Europe · Central Europe

Prague Castle
Prague Castle — photo: Tilman2007 · CC BY-SA 4.0 · via Wikimedia Commons

Architecture in the Czech Republic

The Czech Republic — and particularly Prague — contains one of the best-preserved medieval urban cores in Europe, largely because the city escaped significant damage in both World Wars. Gothic, Romanesque, Renaissance, Baroque, Art Nouveau, and Cubist buildings stand within metres of each other in the Old Town, creating a palimpsest of European architectural history concentrated in a walkable city centre. The Bohemian Baroque of the 17th and 18th centuries, shaped by Italian architects working under Habsburg patronage, is as distinctive as any in Europe. The early 20th century produced a remarkable Czech Cubist architecture — a style with no close parallel elsewhere in the world, applying the visual language of Picasso and Braque to building facades, furniture, and even lampposts — making Prague uniquely the only city where Cubist architecture exists in the streets.

Notable Buildings

Architectural Character

Bohemia sits at the centre of Europe, and its architecture reflects exposure to every major Western architectural movement. Romanesque churches (11th–12th c) survive under many later buildings — the Basilica of St George within Prague Castle is the best-preserved example. Gothic arrived from France via the House of Luxembourg and was pursued with particular ambition under Charles IV, who made Prague the capital of the Holy Roman Empire in the 14th century and undertook the most extensive building programme the city had ever seen.

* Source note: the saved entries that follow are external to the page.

PBE run on hexagonal CsMgCl3 in P63/mmc, Ba substituting for Cs, 1 in 6 (remark: doubtful: the moment doesn't fit the electron count, so bands are partly filled on this k-mesh) finished: net spin magnetisation per cell = 0.747 Bohr magnetons, maximum local spin moment = 0.166 Bohr magnetons
rev-vdW-DF2 run on GeSb2Se4, V_{Ge}^{0} defect in a sheet, 28 atoms/cell (remark: doubtful) finished: net spin magnetisation per cell = 0.218 Bohr magnetons, maximum local spin moment = 0.033 Bohr magnetons
revPBE run on CoCl2 in I-42d, #122, Bi_{Co} defect, 1 of 10 replaced finished: net spin magnetisation per cell = 2 Bohr magnetons, maximum local spin moment = 2.288 Bohr magnetons
LDA+U run on delafossite YCuO2 in R-3m, Mg substituting for Cu, 1 in 7 finished: net spin magnetisation per cell = 0.914 Bohr magnetons, maximum local spin moment = 0.234 Bohr magnetons
mBJ run on B6N5P in R3, #146, V_{B}^{0} defect (site 4 of 4), 48 atoms/cell finished: net spin magnetisation per cell = 3 Bohr magnetons, maximum local spin moment = 0.482 Bohr magnetons
HSE06 run on Al3P2As in Cm, S substituting for P (site 2 of 4), 12.5% S (remark: doubtful) finished: net spin magnetisation per cell = 0.000 Bohr magnetons, maximum local spin moment = 0.000 Bohr magnetons
PBEsol run on layered perovskite Cs3Sb2Br9, Pb_{Sb} defect, 1 of 4 replaced (remark: doubtful: the moment doesn't fit the electron count, so bands are partly filled on this k-mesh) finished: net spin magnetisation per cell = 0.556 Bohr magnetons, maximum local spin moment = 0.052 Bohr magnetons
r2SCAN+rVV10 run on Mn3Nb3Li4Te2O16 in Cm, #8, V_{O}^{0} defect (site 2 of 12), 28 atoms/cell (remark: not the ground state; doubtful: the moment doesn't fit the electron count, so bands are partly filled on this k-mesh) finished: net spin magnetisation per cell = 14.5 Bohr magnetons, maximum local spin moment = 4.103 Bohr magnetons
r2SCAN run on AlGa5N6 in R3, #146, O_{N} defect (site 4 of 4), with 16.7% oxygen (remark: doubtful) finished: net spin magnetisation per cell = 0.323 Bohr magnetons, maximum local spin moment = 0.028 Bohr magnetons
PBE run on matlockite-type PbFBr, S_{Br} defect, 1 of 8 replaced finished: net spin magnetisation per cell = 0.999 Bohr magnetons, maximum local spin moment = 0.453 Bohr magnetons
r2SCAN run on Sn4Ge3Si5 in Cm, #8, V_{Si}^{0} defect (site 1 of 5), 36 atoms/cell (remark: doubtful) finished: net spin magnetisation per cell = 0.222 Bohr magnetons, maximum local spin moment = 0.035 Bohr magnetons
PBE+D3(BJ) run on SiS2 in P21/c, #14, B_{Si} defect, 1 of 12 replaced finished: net spin magnetisation per cell = 1 Bohr magnetons, maximum local spin moment = 0.125 Bohr magnetons
PBEsol run on MgCoGeO4 in Imma, neutral Mg-on-Co antisite, 28-atom cell finished: net spin magnetisation per cell = 3 Bohr magnetons, maximum local spin moment = 2.314 Bohr magnetons
r2SCAN run on Mg5Se2Te3 in C2/m, Mn substituting for Mg (site 3 of 3), 1 in 15 finished: net spin magnetisation per cell = 4.999 Bohr magnetons, maximum local spin moment = 4.429 Bohr magnetons
PBE run on HfTiS4 in Pc, neutral S vacancy (site 4 of 4), 24-atom cell finished: net spin magnetisation per cell = 2 Bohr magnetons, maximum local spin moment = 0.518 Bohr magnetons
PBE+D3 run on Ge3N4 in I-43d, #220, V_{Ge}^{0} defect, 28 atoms/cell finished: net spin magnetisation per cell = 4 Bohr magnetons, maximum local spin moment = 0.693 Bohr magnetons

DFT results

| Crystal | System | Theory | Remark | ¹⁷O quadrupolar coupling constant C_Q [MHz] |
|---|---|---|---|---|
| amorphous InGaZnO4 | O atom (bonded to 2 In and 2 Ga; 2.86 Å from the defect) (the lower in coupling of 2 such) at an O vacancy holding one H (charge -1; as H on metal; the missing O was bonded to 3 In and 1 Zn; nearest metals Zn at 1.5 Å, Zn at 1.7 Å, Zn at 1.8 Å, Zn at 2.4 Å and Zn at 3.2 Å) | HSE06 on r2SCAN geometries | such values missed their lab check; a learned potential made the glass; metals trap two of the electrons, and in HSE06 such forms are almost never as stable as charge +1; includes a lasting rearrangement of the glass | -3.21 |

First-principles data

1. Mn5Ga2Ge in I-4m2, -2% biaxial strain in the (001) plane: GGA-PBEsol (remark: not the ground state) strain component in the direction normal to (001) 2.707 %
2. Ti2TaSn in P4_2/mmc, -1% (001) biaxial strain: r²SCAN strain component in the direction normal to (001) 0.701 %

Calculated properties

Compound	Symmetry	System	Method	Result
Ba2Sc2O5	C2/c	-	HSE	lattice constant a 9.398 Å; b 8.297 Å; c-axis lattice parameter 8.170 Å
B1 InN	-	F dopant on a N site, 12.5% F	GGA-PBEsol	density of states N(E) averaged over approximately EF ± 0.4 eV 0.148 states/eV per atom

The Czech Baroque, imported from Italy under Habsburg patronage, produced the extravagant pilgrimage church at Zelená Hora and the palace complexes lining Prague's Malá Strana (Lesser Town), including the Wallenstein Palace with its exceptional Mannerist garden. Prague's Old Town, Malá Strana, and Hradčany districts together constitute one of the most complete Baroque urban ensembles in the world. The 19th century brought a wave of Neo-Gothic and Neo-Renaissance nationalism, and the brief Art Nouveau flowering that produced the Municipal House.

Czech Cubism (1911–1925) is the country's most unique architectural contribution. Inspired by the paintings of Picasso and Braque, a group of Czech architects — Josef Gočár, Pavel Janák, Josef Chochol — applied Cubist visual fragmentation to building facades, furniture, and street furniture, creating buildings with faceted, crystalline facades that generate dramatic light and shadow effects. There is no close parallel anywhere else in European architecture, and its existence within a few streets of medieval Gothic buildings makes Prague architecturally unlike any other city.